Brief —
Use the text on API routes and abuse paths to answer these questions.
1. Which two files are listed for the boot media worker?
2. What is the threat code of the abuse path named "Queue injection"?
3. From where does the runtime bundle worker pull a compromised helper binary in the supply-chain abuse path?

Text section —
'''

POST /api/v1/backup/bmr/recover/complete Public HTTPS Internet -> API -> DB Finalizes restore job state bmr.ts
POST /api/v1/agents/enroll Public HTTPS Internet -> API -> DB Public enrollment with enrollment key + optional secret enrollment.ts
Agent REST /:id/* HTTPS Bearer Agent -> API Device-authenticated privileged surfaces routes/agents/index.ts, agentAuth.ts
Agent WebSocket WebSocket Agent -> API Command/result stream with device trust agentWs.ts
GET /api/v1/c2c/m365/callback Public HTTPS redirect OAuth provider -> API Single-use consent session consume path m365Auth.ts
Authenticated backup/recovery/media routes JWT HTTPS Operator -> API Org-scoped restore, token, media, vault, DR flows backup/index.ts, bmr.ts, dr.ts
Recovery bundle worker BullMQ job API -> worker -> provider storage Builds and signs helper bundles from runtime binary source recoveryMediaService.ts, recoveryMediaWorker.ts
Boot media worker BullMQ job API -> worker -> local template/provider storage Builds and signs ISO artifacts from signed bundles and a local base template recoveryBootMediaService.ts, recoveryBootMediaWorker.ts
Redis job/rate-limit state Internal TCP API/workers -> Redis Shared trust zone, no app-layer queue auth index.ts, docker-compose.yml

Top abuse paths

Open abuse paths

  1. Scoped download exfiltration (TM-001): Attacker with a valid recovery token uses the scoped download flow within the session TTL to pull snapshot contents for one device.
  2. Rogue agent enrollment (TM-003): Attacker steals AGENT_ENROLLMENT_SECRET and a valid enrollment key -> enrolls a rogue agent into a chosen org -> receives long-lived device credentials and begins polling command surfaces for that org.
  3. Agent result forgery (TM-004): Compromised endpoint with a valid agent token connects over REST/WebSocket -> submits forged command results or consumes device-scoped commands -> poisons restore/DR/vault/job state. Long-lived tokens with no rotation increase the window.
  4. Queue injection (TM-005): Attacker tampers with Redis (no auth configured) or injects crafted BullMQ jobs inside the deployment trust zone -> recovery/media/DR workers execute privileged operations or write malicious state to Postgres.
  5. Supply-chain bundle compromise (TM-006): Runtime bundle worker pulls a compromised helper binary from GitHub release assets -> signs and publishes a malicious recovery bundle as trusted.

'''

Exercise data —

'''

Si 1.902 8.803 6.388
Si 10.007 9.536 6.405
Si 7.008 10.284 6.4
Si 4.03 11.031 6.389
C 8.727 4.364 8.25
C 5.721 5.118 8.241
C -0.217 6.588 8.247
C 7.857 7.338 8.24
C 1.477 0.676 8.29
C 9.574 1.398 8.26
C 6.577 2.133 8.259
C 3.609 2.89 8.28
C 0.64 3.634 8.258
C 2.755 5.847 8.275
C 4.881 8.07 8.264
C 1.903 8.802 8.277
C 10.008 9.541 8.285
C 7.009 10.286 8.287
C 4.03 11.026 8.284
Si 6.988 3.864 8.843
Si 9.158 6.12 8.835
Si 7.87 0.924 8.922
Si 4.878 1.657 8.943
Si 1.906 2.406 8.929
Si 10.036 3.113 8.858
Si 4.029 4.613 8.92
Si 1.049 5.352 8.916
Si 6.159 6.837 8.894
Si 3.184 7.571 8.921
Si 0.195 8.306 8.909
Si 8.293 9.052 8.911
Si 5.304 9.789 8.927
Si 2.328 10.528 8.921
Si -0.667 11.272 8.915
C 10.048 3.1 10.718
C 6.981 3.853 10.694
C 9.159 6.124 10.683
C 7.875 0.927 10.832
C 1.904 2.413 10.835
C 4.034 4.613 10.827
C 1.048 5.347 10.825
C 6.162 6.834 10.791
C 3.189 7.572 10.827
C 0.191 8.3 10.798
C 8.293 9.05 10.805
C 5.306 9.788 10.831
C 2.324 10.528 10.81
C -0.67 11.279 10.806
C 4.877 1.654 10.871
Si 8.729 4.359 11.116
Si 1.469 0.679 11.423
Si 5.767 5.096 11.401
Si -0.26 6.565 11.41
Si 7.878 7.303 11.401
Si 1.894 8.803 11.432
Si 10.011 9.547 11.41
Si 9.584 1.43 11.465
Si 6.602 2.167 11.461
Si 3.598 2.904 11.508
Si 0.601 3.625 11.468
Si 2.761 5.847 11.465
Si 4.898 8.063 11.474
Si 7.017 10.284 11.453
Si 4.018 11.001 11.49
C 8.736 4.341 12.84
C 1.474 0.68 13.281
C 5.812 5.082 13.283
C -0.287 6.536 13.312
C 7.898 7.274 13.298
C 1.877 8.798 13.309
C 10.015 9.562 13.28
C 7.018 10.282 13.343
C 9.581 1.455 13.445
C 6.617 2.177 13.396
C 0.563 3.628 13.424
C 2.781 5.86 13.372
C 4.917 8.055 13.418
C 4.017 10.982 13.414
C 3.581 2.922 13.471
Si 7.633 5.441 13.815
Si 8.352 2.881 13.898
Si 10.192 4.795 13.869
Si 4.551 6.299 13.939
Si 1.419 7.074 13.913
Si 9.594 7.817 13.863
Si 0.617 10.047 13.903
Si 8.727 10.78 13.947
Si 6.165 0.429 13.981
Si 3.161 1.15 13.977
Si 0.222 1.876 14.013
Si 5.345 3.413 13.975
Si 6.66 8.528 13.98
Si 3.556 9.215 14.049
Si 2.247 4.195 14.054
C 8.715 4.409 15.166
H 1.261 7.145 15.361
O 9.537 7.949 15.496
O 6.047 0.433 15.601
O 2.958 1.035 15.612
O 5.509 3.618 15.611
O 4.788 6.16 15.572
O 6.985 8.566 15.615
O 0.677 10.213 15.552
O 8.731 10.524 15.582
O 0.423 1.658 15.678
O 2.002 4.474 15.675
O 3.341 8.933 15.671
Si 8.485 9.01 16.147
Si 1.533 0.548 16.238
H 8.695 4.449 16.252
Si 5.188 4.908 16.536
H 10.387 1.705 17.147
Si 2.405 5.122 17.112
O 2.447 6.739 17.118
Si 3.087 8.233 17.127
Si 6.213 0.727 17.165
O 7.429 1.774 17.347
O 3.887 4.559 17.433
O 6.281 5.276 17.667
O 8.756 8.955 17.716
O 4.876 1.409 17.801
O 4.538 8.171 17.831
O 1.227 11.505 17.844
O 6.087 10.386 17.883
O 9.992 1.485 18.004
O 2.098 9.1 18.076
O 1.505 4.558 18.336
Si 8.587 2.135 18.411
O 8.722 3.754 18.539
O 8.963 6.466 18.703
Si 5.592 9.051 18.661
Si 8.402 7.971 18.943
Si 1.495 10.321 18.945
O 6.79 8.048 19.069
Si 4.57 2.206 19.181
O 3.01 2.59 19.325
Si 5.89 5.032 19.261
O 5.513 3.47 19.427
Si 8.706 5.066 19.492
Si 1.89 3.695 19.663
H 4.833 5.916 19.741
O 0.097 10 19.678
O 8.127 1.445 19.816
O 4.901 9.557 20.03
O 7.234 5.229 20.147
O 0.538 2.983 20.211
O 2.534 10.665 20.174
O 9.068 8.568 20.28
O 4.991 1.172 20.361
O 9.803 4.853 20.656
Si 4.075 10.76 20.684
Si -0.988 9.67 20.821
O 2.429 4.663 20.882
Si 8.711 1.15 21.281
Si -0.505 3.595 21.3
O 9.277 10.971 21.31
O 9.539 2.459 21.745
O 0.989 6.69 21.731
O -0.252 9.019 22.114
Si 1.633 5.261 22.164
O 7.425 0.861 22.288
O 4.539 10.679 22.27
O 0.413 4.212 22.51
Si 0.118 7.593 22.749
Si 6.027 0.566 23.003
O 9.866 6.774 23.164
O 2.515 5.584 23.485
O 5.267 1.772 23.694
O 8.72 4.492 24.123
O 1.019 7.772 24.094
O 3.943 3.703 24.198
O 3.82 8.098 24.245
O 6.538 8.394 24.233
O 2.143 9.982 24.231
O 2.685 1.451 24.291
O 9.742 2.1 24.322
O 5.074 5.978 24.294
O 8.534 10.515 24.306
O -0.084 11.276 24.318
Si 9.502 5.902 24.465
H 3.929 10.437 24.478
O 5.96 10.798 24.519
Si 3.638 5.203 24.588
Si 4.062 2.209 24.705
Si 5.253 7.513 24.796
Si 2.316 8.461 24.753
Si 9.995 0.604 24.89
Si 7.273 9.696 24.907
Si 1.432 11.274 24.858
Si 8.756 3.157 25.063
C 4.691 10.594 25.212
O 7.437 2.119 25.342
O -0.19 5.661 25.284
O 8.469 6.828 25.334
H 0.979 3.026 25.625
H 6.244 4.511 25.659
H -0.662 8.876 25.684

'''

Solved exercise —
1. recoveryBootMediaService.ts and recoveryBootMediaWorker.ts
2. TM-005
3. GitHub release assets